2012-07-09 10:42:39 UTC
I am currently doing text classification. I have the following setup:
max 1500 train examples per class
overall around 90.000 train examples
same amount of test examples
I am pretty happy with the classification results (~52% f1 score) which
is fine for my task.
But now I have another scenario. I have around 2.000.000 extra training
examples available which are produced by a certain amount of users not
_directly_ corresponding for the classes but I still know the labels of
this data. If I train the classifier simply on this extra data (without
the correct one) I can achieve a F1-score of ~25%. So this somehow tells
me that there is information available that I now somehow want to
incorporate to my existing data. For some few classes this data even
works slightly better or at least similar.

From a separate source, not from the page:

1.7, "below_conduction_band_eV": 0.53}], "capture_of_a_carrier": {"charge_before": 0, "captures": "hole", "zero_phonon_line_eV": 1.23, "relaxation_energy_eV": 0.43, "mean_phonon_energy_meV": 78, "huang_rhys_factor": 5.5, "classical_barrier_to_nonradiative_capture_eV": 0.37, "emission_peak_if_radiative_eV": 0.8, "emission_width_at_300_K_eV": 0.45}}}, "DD-RSH-CAM": {"method": {"name": "DD-RSH-CAM supercell at one k-point, with the atoms relaxed from where r²SCAN left them after a search in PBEsol, and corrected for its size, with r²SCAN's changes of energy in a larger supercell of 144 atoms", "program": "Our DFT code, after the semilocal runs in VASP 6.6.1, with our own scripts for the search, the relaxations and the size correction", "known_error": "As it's run here, against 16 measured levels of s and p elements on a site (13 in Si or Ge), this method was 0.10 eV off on average, or 10% of the gap (42% at worst), and mostly too high, where guessing mid-gap is 31% off. That passed our mark. It gave no value for 2 more. The tests of the method as it's run here weren't blind: the calculation, and our rules for which values count, were refined after results on those cases had been seen, though nothing was fitted to them."}, "values": {"host_band_gap_eV": 2.44, "stable_charges": [4, 3, 2, 1, 0, -1], "further_charges_may_be_stable": true, "transition_levels": [{"charges": "+4/+3", "above_valence_band_eV": 0.95, "below_conduction_band_eV": 1.5}, {"charges": "+3/+2", "above_valence_band_eV": 1.01, "below_conduction_band_eV": 1.43}, {"charges": "+2/+1", "above_valence_band_eV": 1.36, "below_conduction_band_eV": 1.08}, {"charges": "+1/0", "above_valence_band_eV": 1.38, "below_conduction_band_eV": 1.07}, {"charges": "0/-1", "above_valence_band_eV": 1.85, "below_conduction_band_eV": 0.59}], "capture_of_a_carrier": {"charge_before": 0, "captures": "hole", "zero_phonon_line_eV": 1.38, "relaxation_energy_eV": 0.42, "mean_phonon_energy_meV": 78, "huang_rhys_factor": 5.3, "classical_barrier_to_nonradiative_capture_eV": 0.55, "emission_peak_if_radiative_eV": 0.96, "emission_width_at_300_K_eV": 0.45}}}}, "agreement": "The functionals r²SCAN, HSE06 and DD-RSH-CAM agree that this defect can turn positive (a donor level) or negative (an acceptor level), and that it is stable at a charge of +4, +3, +2, +1, 0 and −1. A level counts here however deep it is, and needn't dope the crystal. Further charges may be stable in each. Of the levels that can be compared, (+2/+1) differs most: r²SCAN, HSE06 and DD-RSH-CAM put it 48%, 55% and 56% of the way up their gaps, and differ by 8% of the gap. These results aren't independent: the hybrids start from r²SCAN's structures and spins, or from each other's, and try no other charge, and r²SCAN takes HSE06's band edges.", "formation_energy_from_the_elements_in_mid_gap": {"about": "The guest comes from its element at 0 K, and any atom that it replaces returns to its own, so no compound limits their chemical potentials. The Fermi level is in the middle of HSE06's gap, and each method has its own lowest charge there. The elements have r²SCAN's structures and magnetic orders in each method, but for weak moments and moves worth under 0.05 eV, and any change that r²SCAN found in a larger supercell is added in each. Unless it's noted otherwise, the r²SCAN and rev-vdW-DF2 values are VASP's, shifted by our DFT code's difference from it on single points in r²SCAN. The HSE06 value comes from the same code and supercells as its levels, with no dispersion forces. The rev-vdW-DF2 value comes from single points in VASP on r²SCAN's structures and spins, at each charge within 0.5 eV of the lowest in r²SCAN. HSE06's and rev-vdW-DF2's formation energies haven't been checked against measurements. The charge in mid-gap is +1 in r²SCAN, +2 in HSE06, +2 in rev-vdW-DF2.", "r²SCAN": {"program": "VASP, shifted towards our DFT code", "charge": 1, "energy_eV": 5.62}, "HSE06": {"program": "our DFT code", "charge": 2, "energy_eV": 5.65, "by_charge_with_fermi_level_at_valence_band_top_eV": {"+4": 1.76, "+3": 2.56, "+2": 3.42, "+1": 4.64, "0": 5.87, "−1": 7.57}}, "rev-vdW-DF2": {"program": "VASP, shifted towards our DFT code", "charge": 2, "energy_eV": 5.29}, "agreement": {"on_the_sign": "they agree", "spread_eV": 0.36, "spread_as_percent_of_the_mean_size": 7}}, "explaining_quantities": {"about": "These are for the first supercell, and the charges that came out stable, except those whose energy is only an estimate. Each functional relaxes from the last one's structure, and stops once it's predicted to gain under 8 meV more, so distances may be a few hundredths of an Å off its own minimum, or still the last one's. One k-point can split bonds that should be equal, by as much as 6% for a soft centre in a narrow gap, and so a splitting of that size doesn't show a real distortion. A guest's move off its site may be false too. Of 364 states in cubic crystals that ended on their sites in r²SCAN in two other supercells, one with four k-points, 33 lie over 0.1 Å off in a cell like this one, and three by 0.3 to 0.9 Å. Orbitals are Kohn–Sham ones at the supercell's one k-point, which misses the band edges, and count from that functional's own valence-band top with no correction for the cell's charge, so they aren't transition levels. The nearest atoms needn't all be bonded.", "host_band_edges_on_r²SCAN's_structure_with_the_mean_potentials_aligned": {"r²SCAN": {"valence_band_top_eV": 0.0, "conduction_band_bottom_eV": 1.72}, "HSE06": {"valence_band_top_eV": -0.49, "conduction_band_bottom_eV": 1.74}}, "host_static_permittivity_in_r²SCAN_principal_values": [9.9, 9.9, 9.9], "r²SCAN": {"moments_and_shares": "within VASP's atomic spheres", "nearest_atoms_of_the_replaced_atom_Å": {"Si": [1.89, 1.89, 1.89, 1.89]}, "by_charge": {"+4": {"no_atom_moved_in_this_functional": true, "nearest_atoms_Å": {"C": [1.82, 1.82, 1.83], "Si": [2.29]}, "guest_off_its_site_Å": 1.89, "largest_move_of_a_host_atom_Å": 0.23, "the_cell's_moment_μB": 0, "highest_filled_orbital": {"eV": -0.42, "percent_on_the_guest": 0}, "lowest_empty_orbital": {"eV": 1.71, "percent_on_the_guest": 2}}, "+3": {"no_atom_moved_in_this_functional": true, "nearest_atoms_Å": {"C": [1.81, 1.83, 1.84], "Si": [2.27]}, "guest_off_its_site_Å": 1.89, "largest_move_of_a_host_atom_Å": 0.17, "the_cell's_moment_μB": 1, "moment_on_the_guest_μB": 0.04, "highest_filled_orbital": {"eV": 1.03, "percent_on_the_guest": 6}, "lowest_empty_orbital": {"eV": 1.82, "percent_on_the_guest": 3}}, "+2": {"is_settled": false, "nearest_atoms_Å": {"C": [1.83, 1.83, 1.84], "Si": [2.22, 2.22, 2.25]}, "guest_off_its_site_Å": 1.89, "largest_move_of_a_host_atom_Å": 0.31, "the_cell's_moment_μB": 0, "highest_filled_orbital": {"eV": 0.9, "percent_on_the_guest": 7}, "lowest_empty_orbital": {"eV": 1.97, "percent_on_the_guest": 2}}, "+1": {"is_settled": false, "no_atom_moved_in_this_functional": true, "nearest_atoms_Å": {"Si": [2.09, 2.09, 2.1, 2.1]}, "guest_off_its_site_Å": 0.01, "largest_move_of_a_host_atom_Å": 0.21, "the_cell's_moment_μB": 3, "moment_on_the_guest_μB": 0.63, "highest_filled_orbital": {"eV": 0.27, "percent_on_the_guest": 22}, "lowest_empty_orbital": {"eV": 1.25, "percent_on_the_guest": 27}}, "0": {"is_settled": false, "no_atom_moved_in_this_functional": true, "nearest_atoms_Å": {"Si": [2.01, 2.02, 2.07, 2.08]}, "guest_off_its_site_Å": 0.07, "largest_move_of_a_host_atom_Å": 0.18, "the_cell's_moment_μB": 2, "moment_on_the_guest_μB": 0.42, "highest_filled_orbital": {"eV": 0.73, "percent_on_the_guest": 30}, "lowest_empty_orbital": {"eV": 1.49, "percent_on_the_guest": 27}}, "-1": {"no_atom_moved_in_this_functional": true, "nearest_atoms_Å": {"Si": [1.98, 1.99, 2.0, 2.03]}, "guest_off_its_site_Å": 0.07, "largest_move_of_a_host_atom_Å": 0.14, "the_cell's_moment_μB": 1, "moment_on_the_guest_μB": 0.22, "highest_filled_orbital": {"eV": 1.01, "percent_on_the_guest": 28}, "lowest_empty_orbital": {"eV": 1.83, "percent_on_the_guest": 28}}}}, "HSE06": {"moments_and_shares": "Hirshfeld's and Voronoi's, in our DFT code", "nearest_atoms_of_the_replaced_atom_Å": {"Si": [1.89, 1.89, 1.89, 1.89]}, "by_charge": {"+4": {"nearest_atoms_Å": {"C": [1.82, 1.82, 1.82], "Si": [2.29]}, "guest_off_its_site_Å": 1.9, "largest_move_of_a_host_atom_Å": 0.26, "the_cell's_moment_μB": 0, "highest_filled_orbital": {"eV": -0.4, "percent_on_the_guest": 1}, "lowest_empty_orbital": {"eV": 2.36, "percent_on_the_guest": 5}}, "+3": {"nearest_atoms_Å": {"C": [1.82, 1.83, 1.83], "Si": [2.26, 2.27]}, "guest_off_its_site_Å": 1.9, "largest_move_of_a_host_atom_Å": 0.18, "the_cell's_moment_μB": 1, "moment_on_the_guest_μB": 0.05, "highest_filled_orbital": {"eV": 1.28, "percent_on_the_guest": 7}, "lowest_empty_orbital": {"eV": 2.36, "percent_on_the_guest": 6}}, "+2": {"nearest_atoms_Å": {"C": [1.82, 1.83, 1.84], "Si": [2.22, 2.22, 2.25]}, "guest_off_its_site_Å": 1.88, "largest_move_of_a_host_atom_Å": 0.32, "the_cell's_moment_μB": 0, "highest_filled_orbital": {"eV": 0.98, "percent_on_the_guest": 7}, "lowest_empty_orbital": {"eV": 2.58, "percent_on_the_guest": 5}}, "+1": {"nearest_atoms_Å": {"Si": [2.1, 2.1, 2.11, 2.11]}, "guest_off_its_site_Å": 0.01, "largest_move_of_a_host_atom_Å": 0.22, "the_cell's_moment_μB": 3, "moment_on_the_guest_μB": 0.56, "highest_filled_orbital": {"eV": 0.33, "percent_on_the_guest": 20}, "lowest_empty_orbital": {"eV": 1.85, "percent_on_the_guest": 24}}, "0": {"nearest_atoms_Å": {"Si": [2.01, 2.01, 2.09, 2.09]}, "guest_off_its_site_Å": 0.07, "largest_move_of_a_host_atom_Å": 0.17, "the_cell's_moment_μB": 2, "moment_on_the_guest_μB": 0.36, "highest_filled_orbital": {"eV": 0.8, "percent_on_the_guest": 26}, "lowest_empty_orbital": {"eV": 2.08, "percent_on_the_guest": 24}}, "-1": {"no_atom_moved_in_this_functional": true, "nearest_atoms_Å": {"Si": [1.98, 1.99, 2.0, 2.03]}, "guest_off_its_site_Å": 0.07, "largest_move_of_a_host_atom_Å": 0.14, "the_cell's_moment_μB": 1, "moment_on_the_guest_μB": 0.18, "highest_filled_orbital": {"eV": 1.06, "percent_on_the_guest": 24}, "lowest_empty_orbital": {"eV": 2.32, "percent_on_the_guest": 24}}}}, "DD-RSH-CAM": 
guessing, and by 267 K (50%; +255 K) in 8 of decomposition, or 126 K (24%; +37 K) with graphite, against 86 K. Temperatures outside 50 to 650 °C count as those ends, and without graphite 9 of the 15 precursors didn't decompose below 650 °C. Most of the processes that grew the metal burn the ligands of Ru, Rh or Ir, and none confirms the model's growth from a chloride, or of a silicide or an aluminide."], "members": [{"member": "Ru(Me-amd)2(CO)2", "note": "With shared crowding, 348 K. In the model all sites are alike, and each fragment and top has the best place that was found, so on this face every site can act as the step's edge, and the terraces have no paths of their own. As the precursor lands, a ligand already lets go of much of its hold on the metal, so its binding includes that, and its first barriers aren't those of the whole molecule. Whether a search finds such a form is partly chance, and can make similar precursors' binding differ by over 2 eV. The precursor's carbon has no sink in the model's main runs, so any that stays shuts the face, and limits the growth by assumption. A lack of deposition by the precursor alone, or a window's upper end, is therefore no sign that it's stable. In the other limit, if its carbon can also become graphite with no barrier, which may be too easy, the precursor alone first goes on depositing at 125 °C in rev-vdW-DF2. Only bare C atoms and chains become graphite, so any other fragments can jam the face, and delay that by over 100 K.", "rev-vdW-DF2": 398.0, "r²SCAN+rVV10": 448.0, "optB88-vdW": 423.0, "RPBE": 398.0}, {"member": "Ru(acac)2(CO)2", "note": "No temperature can be given in RPBE. With shared crowding, 548 K. In the model all sites are alike, and each fragment and top has the best place that was found, so on this face every site can act as the step's edge, and the terraces have no paths of their own. As the precursor lands, a ligand already lets go of much of its hold on the metal, so its binding includes that, and its first barriers aren't those of the whole molecule. Whether a search finds such a form is partly chance, and can make similar precursors' binding differ by over 2 eV. The precursor's carbon has no sink in the model's main runs, so any that stays shuts the face, and limits the growth by assumption. A lack of deposition by the precursor alone, or a window's upper end, is therefore no sign that it's stable. In the other limit, if its carbon can also become graphite with no barrier, which may be too easy, the precursor alone first goes on depositing at 250 °C in rev-vdW-DF2. Only bare C atoms and chains become graphite, so any other fragments can jam the face, and delay that by over 100 K.", "rev-vdW-DF2": 523.0, "r²SCAN+rVV10": 548.0, "optB88-vdW": 523.0}, {"member": "Ru(acac)3", "note": "No temperature can be given in RPBE. With shared crowding, 548 K. In the model all sites are alike, and each fragment and top has the best place that was found, so on this face every site can act as the step's edge, and the terraces have no paths of their own. As the precursor lands, a ligand already lets go of much of its hold on the metal, so its binding includes that, and its first barriers aren't those of the whole molecule. Whether a search finds such a form is partly chance, and can make similar precursors' binding differ by over 2 eV. The precursor's carbon has no sink in the model's main runs, so any that stays shuts the face, and limits the growth by assumption. A lack of deposition by the precursor alone, or a window's upper end, is therefore no sign that it's stable. In the other limit, if its carbon can also become graphite with no barrier, which may be too easy, the precursor alone first goes on depositing at 250 °C in rev-vdW-DF2. Only bare C atoms and chains become graphite, so any other fragments can jam the face, and delay that by over 100 K.", "rev-vdW-DF2": 523.0, "r²SCAN+rVV10": 548.0, "optB88-vdW": 523.0}], "agreement": {"margin": 25.0, "all methods but RPBE": {"on_each_member's_sign": {"agree": 3, "disagree": 0}, "on_each_pair's_order": {"agree": 2, "disagree": 0, "too_close_to_tell": 1}}, "all methods": {"on_each_member's_sign": {"agree": 3, "disagree": 0}, "on_each_pair's_order": {"agree": 2, "disagree": 0, "too_close_to_tell": 1}}, "r²SCAN+rVV10 against rev-vdW-DF2": {"on_each_member's_sign": {"agree": 3, "disagree": 0}, "on_each_pair's_order": {"agree": 2, "disagree": 0, "too_close_to_tell": 1}, "mean_difference": 33.3, "mean_absolute_difference_as_percent_of_the_mean_size": 6.9, "mean_absolute_difference_in_changes_between_members_as_percent_of_their_mean_size": 20.0}, "optB88-vdW against rev-vdW-DF2": {"on_each_member's_sign": {"agree": 3, "disagree": 0}, "on_each_pair's_order": {"agree": 2, "disagree": 0, "too_close_to_tell": 1}, "mean_difference": 8.33, "mean_absolute_difference_as_percent_of_the_mean_size": 1.7, "mean_absolute_difference_in_changes_between_members_as_percent_of_their_mean_size": 20.0}}}, {"quantity": "the width of the film's window of self-limited growth up to 400 °C, in K (25 for each temperature in it)", "methods_and_checks": ["Our own mean-field simulations of thermal ALD on one face of the film, every 25 °C from 50 to 650 °C, with rate constants from plane-wave DFT: rev-vdW-DF2's structures and vibrations, and each functional's single points. Doses are 10 Pa of the precursor for 2 s and 100 Pa of each co-reactant for 10 s. optB88-vdW is close kin to rev-vdW-DF2, and RPBE has no dispersion, which can give a molecule a false barrier to landing. The model has only the film's own surface and buries free carbon only where a quantity says so, so it can miss the decomposition that ends a real window. It assumes that by-products never return, so that an uphill cycle can run, that a dose of Si or B limits itself, and that just one layer of a compound film can react in a cycle, and mixes freely. It also assumes that H and a co-reactant's own species don't crowd the precursor's, though in DFT's layers they do. Many windows rest on that, so a note gives rev-vdW-DF2's value with shared crowding where it differs. Each cycle has its own list of steps, whose choice can change a carbon-bearing precursor's growth hundreds of times, and decide whether there is any. A full layer can jam, since a step's products need their whole size in it, which can give a false lack of growth. Growth can be very sensitive to those sizes: making one residue 7% smaller cut one cycle's a hundredfold, and giving fragments that differ only in H their own sizes, in place of one, moved some onsets by over 200 K, in several functionals alike. Growth counts as the film's where it's near its composition, the precursor doesn't go on depositing with its residues, and no one foreign solid stays favoured, with over one atom a nm² of its foreign elements on the face, through all the doses (in unlimited growth, the precursor's). One usually is after some dose, so a real film may be impure. All four functionals put every checked deposition from a halide, a carbonyl or RuO4 too far uphill, by about half of its enthalpy's mean size, so a lack of growth, or etching, may be false even where they agree. This model missed our pass mark against published processes (70% of each outcome right, and temperatures within 50 K, better than guessing their median and 75% in order). So did an earlier version, whose cases guided its changes. It ran at its own doses, on flat faces, and is fitted to no case, but wasn't built blind to any. Growth counted, self-limited or not, at any temperature that the paper tried, unless one foreign solid stayed favoured. The figures are rev-vdW-DF2's. Its new cases are too few for a pass. Of 6 processes that grew the metal, it grew it in 3, but all of those are just old cases with one more dose. In 6 that grew an oxide or a nitride, it grew no metal, but nothing else either. For 7 precursors, its temperatures of decomposition were a mean 226 K from the published ones (43% of the absolute temperature; +162 K with its sign), or 123 K (24%; +37 K) if their carbon can become graphite, against 85 K for guessing their median. Many of the published ones are only upper bounds, and one is disputed. On the old cases, which are no test of the changes, it grew the metal in 19 of the 24 that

I have simply tried to combine both datasets (90.000 + 2.000.000) but
this makes the results worse (test data amount always stays the same).
This is not surprising because a lot of noise is added to the data and I
think that the huge amount of extra data somehow overrules the existing one.
My question now is, how I can incorporate this data the best in order to
achieve better classification results than with my first dataset. Maybe
someone has an idea or there are some techniques for that.
Just for the record: I use Tf-Idf with a SVC which works best. I have
also tried a different approach using topic models.
Thanks and many regards,